The latest in a series of reports into problems faced by consumers in Scotland when shopping online, this reports charts the progress of delivery charges from 2012-2015.
The UK online shopping market is one of the most developed in the world, with sales contributing up to 15% of total retail sales. This growing market is of particular importance to those living in rural and remote rural areas, as it brings the potential for consumers to benefit from the same level of choice enjoyed closer to population centres.
However these rural consumers often find that they are excluded from home delivery options, or face high delivery surcharges that can make online shopping uneconomical. Moreover, this is part of a range of extra costs faced by people in rural areas; rural household budgets need to be 10-40% higher in order to achieve a minimum acceptable living standard.
The Citizens Advice Service in Scotland has been campaigning on the issue of unfair delivery charges since 2011. In this latest Consumer Futures Unit report we examine the same 534 online retailers identified by consumers in our 2012 research and assess progress.
- The problem of high delivery surcharges for consumers in rural and remote areas has not gone away, and the problem continues to impact the Scottish Highlands and Islands more than other rural areas of the UK.
- Fewer retailers add a surcharge compared with three years ago. The proportion of retailers in our survey surcharging customers in the Highlands has dropped from 49.8% in 2012 to 44.1% in 2015. Island residents are surcharged by 53.1% of retailers now, down from 62% in 2012.
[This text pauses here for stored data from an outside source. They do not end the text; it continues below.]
Relaxed structures: MgSn5

A uniaxial stress strained MgSn5 along [0001]. Positive strain is tensile. The atoms and the rest of the lattice relaxed, so that the only stress is the imposed one.

MgSn5 (P-62m), relaxed in LDA (VASP) (doubtful: the k-mesh, or the interpolation on it, may be too coarse):
{"group": "P-62m", "cell": {"a": 5.653, "c": 5.38}, "sites": [["Mg", "1a", 0, 0, 0], ["Sn", "2c", "1/3", "2/3", 0], ["Sn", "3g", 0, 0.3255, 0.5]]}

MgSn5 (P-62m), relaxed in OFR2 (VASP) (doubtful: the k-mesh, or the interpolation on it, may be too coarse):
{"group": "P-62m", "cell": {"a": 5.674, "c": 5.417}, "sites": [["Mg", "1a", 0, 0, 0], ["Sn", "2c", "1/3", "2/3", 0], ["Sn", "3g", 0, 0.324, 0.5]]}

MgSn5 (P-62m), relaxed in optB88-vdW (CP2K) (doubtful: the k-mesh, or the interpolation on it, may be too coarse):
{"group": "P-62m", "cell": {"a": 5.926, "c": 5.686}, "sites": [["Mg", "1a", 0, 0, 0], ["Sn", "2c", "1/3", "2/3", 0], ["Sn", "3g", 0, 0.3254, 0.5]]}

MgSn5 (P-62m), +0.75% uniaxial strain along [0001], relaxed in PBEsol (our DFT code) (doubtful: the k-mesh, or the interpolation on it, may be too coarse):
{"group": "P-62m", "cell": {"a": 5.68, "c": 5.459}, "sites": [["Mg", "1a", 0, 0, 0], ["Sn", "2c", "1/3", "2/3", 0], ["Sn", "3g", 0, 0.3263, 0.5]]}

MgSn5 (P-62m), +0.75% uniaxial strain along [0001], relaxed in r2SCAN (our DFT code) (doubtful: the k-mesh, or the interpolation on it, may be too coarse):
{"group": "P-62m", "cell": {"a": 5.717, "c": 5.51}, "sites": [["Mg", "1a", 0, 0, 0], ["Sn", "2c", "1/3", "2/3", 0], ["Sn", "3g", 0, 0.3244, 0.5]]}

MgSn5 (P-62m), +0.75% uniaxial strain along [0001], relaxed in OFR2 (VASP) (doubtful: the k-mesh, or the interpolation on it, may be too coarse):
{"group": "P-62m", "cell": {"a": 5.665, "c": 5.456}, "sites": [["Mg", "1a", 0, 0, 0], ["Sn", "2c", "1/3", "2/3", 0], ["Sn", "3g", 0, 0.3248, 0.5]]}

MgSn5 (P-62m), +0.75% uniaxial strain along [0001], relaxed in optB88-vdW (CP2K) (doubtful: the k-mesh, or the interpolation on it, may be too coarse):
{"group": "P-62m", "cell": {"a": 5.916, "c": 5.729}, "sites": [["Mg", "1a", 0, 0, 0], ["Sn", "2c", "1/3", "2/3", 0], ["Sn", "3g", 0, 0.326, 0.5]]}

MgSn5 (P-62m), +1.5% uniaxial strain along [0001], relaxed in PBEsol (our DFT code) (doubtful: the k-mesh, or the interpolation on it, may be too coarse):
{"group": "P-62m", "cell": {"a": 5.67, "c": 5.5}, "sites": [["Mg", "1a", 0, 0, 0], ["Sn", "2c", "1/3", "2/3", 0], ["Sn", "3g", 0, 0.3271, 0.5]]}

MgSn5 (P-62m), +1.5% uniaxial strain along [0001], relaxed in r2SCAN (our DFT code) (doubtful: the k-mesh, or the interpolation on it, may be too coarse):
{"group": "P-62m", "cell": {"a": 5.706, "c": 5.551}, "sites": [["Mg", "1a", 0, 0, 0], ["Sn", "2c", "1/3", "2/3", 0], ["Sn", "3g", 0, 0.3252, 0.5]]}

MgSn5 (P-62m), +1.5% uniaxial strain along [0001], relaxed in OFR2 (VASP) (doubtful: the k-mesh, or the interpolation on it, may be too coarse):
{"group": "P-62m", "cell": {"a": 5.664, "c": 5.497}, "sites": [["Mg", "1a", 0, 0, 0], ["Sn", "2c", "1/3", "2/3", 0], ["Sn", "3g", 0, 0.3254, 0.5]]}

MgSn5 (P-62m), +1.5% uniaxial strain along [0001], relaxed in optB88-vdW (CP2K) (doubtful: the k-mesh, or the interpolation on it, may be too coarse):
{"group": "P-62m", "cell": {"a": 5.905, "c": 5.771}, "sites": [["Mg", "1a", 0, 0, 0], ["Sn", "2c", "1/3", "2/3", 0], ["Sn", "3g", 0, 0.3267, 0.5]]}

MgSn5 (P-62m), +2.25% uniaxial strain along [0001], relaxed in PBEsol (our DFT code) (doubtful: the k-mesh, or the interpolation on it, may be too coarse):
{"group": "P-62m", "cell": {"a": 5.66, "c": 5.54}, "sites": [["Mg", "1a", 0, 0, 0], ["Sn", "2c", "1/3", "2/3", 0], ["Sn", "3g", 0, 0.328, 0.5]]}

MgSn5 (P-62m), +2.25% uniaxial strain along [0001], relaxed in LDA (VASP) (doubtful: the k-mesh, or the interpolation on it, may be too coarse):
{"group": "P-62m", "cell": {"a": 5.624, "c": 5.501}, "sites": [["Mg", "1a", 0, 0, 0], ["Sn", "2c", "1/3", "2/3", 0], ["Sn", "3g", 0, 0.3277, 0.5]]}

MgSn5 (P-62m), +2.25% uniaxial strain along [0001], relaxed in r2SCAN (our DFT code) (doubtful: the k-mesh, or the interpolation on it, may be too coarse):
{"group": "P-62m", "cell": {"a": 5.696, "c": 5.592}, "sites": [["Mg", "1a", 0, 0, 0], ["Sn", "2c", "1/3", "2/3", 0], ["Sn", "3g", 0, 0.3262, 0.5]]}

MgSn5 (P-62m), +2.25% uniaxial strain along [0001], relaxed in OFR2 (VASP) (doubtful: the k-mesh, or the interpolation on it, may be too coarse):
{"group": "P-62m", "cell": {"a": 5.654, "c": 5.538}, "sites": [["Mg", "1a", 0, 0, 0], ["Sn", "2c", "1/3", "2/3", 0], ["Sn", "3g", 0, 0.3264, 0.5]]}

MgSn5 (P-62m), +2.25% uniaxial strain along [0001], relaxed in HSE06 (our DFT code) (doubtful: the k-mesh, or the interpolation on it, may be too coarse):
{"group": "P-62m", "cell": {"a": 5.682, "c": 5.62}, "sites": [["Mg", "1a", 0, 0, 0], ["Sn", "2c", "1/3", "2/3", 0], ["Sn", "3g", 0, 0.3298, 0.5]]}

MgSn5 (P-62m), +2.25% uniaxial strain along [0001], relaxed in optB88-vdW (CP2K) (doubtful: the k-mesh, or the interpolation on it, may be too coarse):
{"group": "P-62m", "cell": {"a": 5.894, "c": 5.814}, "sites": [["Mg", "1a", 0, 0, 0], ["Sn", "2c", "1/3", "2/3", 0], ["Sn", "3g", 0, 0.3274, 0.5]]}

MgSn5 (P-62m), +2.25% uniaxial strain along [0001], other dimensions held, relaxed in PBEsol (our DFT code) (doubtful: the k-mesh, or the interpolation on it, may be too coarse):
{"group": "P-62m", "cell": {"a": 5.69, "c": 5.54}, "sites": [["Mg", "1a", 0, 0, 0], ["Sn", "2c", "1/3", "2/3", 0], ["Sn", "3g", 0, 0.3276, 0.5]]}

MgSn5 (P-62m), +2.25% uniaxial strain along [0001], other dimensions held, relaxed in r2SCAN (our DFT code) (doubtful: the k-mesh, or the interpolation on it, may be too coarse):
{"group": "P-62m", "cell": {"a": 5.727, "c": 5.592}, "sites": [["Mg", "1a", 0, 0, 0], ["Sn", "2c", "1/3", "2/3", 0], ["Sn", "3g", 0, 0.3256, 0.5]]}

MgSn5 (P-62m), +2.25% uniaxial strain along [0001], other dimensions held, relaxed in OFR2 (VASP) (doubtful: the k-mesh, or the interpolation on it, may be too coarse):
{"group": "P-62m", "cell": {"a": 5.674, "c": 5.538}, "sites": [["Mg", "1a", 0, 0, 0], ["Sn", "2c", "1/3", "2/3", 0], ["Sn", "3g", 0, 0.3261, 0.5]]}

MgSn5 (P-62m), +2.25% uniaxial strain along [0001], other dimensions held, relaxed in optB88-vdW (CP2K) (doubtful: the k-mesh, or the interpolation on it, may be too coarse):
{"group": "P-62m", "cell": {"a": 5.926, "c": 5.814}, "sites": [["Mg", "1a", 0, 0, 0], ["Sn", "2c", "1/3", "2/3", 0], ["Sn", "3g", 0, 0.3272, 0.5]]}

- When a surcharge is applied, Highland and Island consumers pay more than they did three years ago, despite average delivery charges remaining static and falling in real terms. This results in these consumers paying roughly four times as much for delivery.
- Surcharges for Highlands consumers have risen by 17.6% (10% adjusting for inflation) and by 15.8% (or 8.3% in real terms) for islands consumers since 2012.
- Fewer retailers now refuse to deliver to the remote areas compared with 2012. Only 3.8% of retailers surveyed excluded some part of the Highlands from their delivery offering, while 10.9% excluded some part of the Scottish Islands.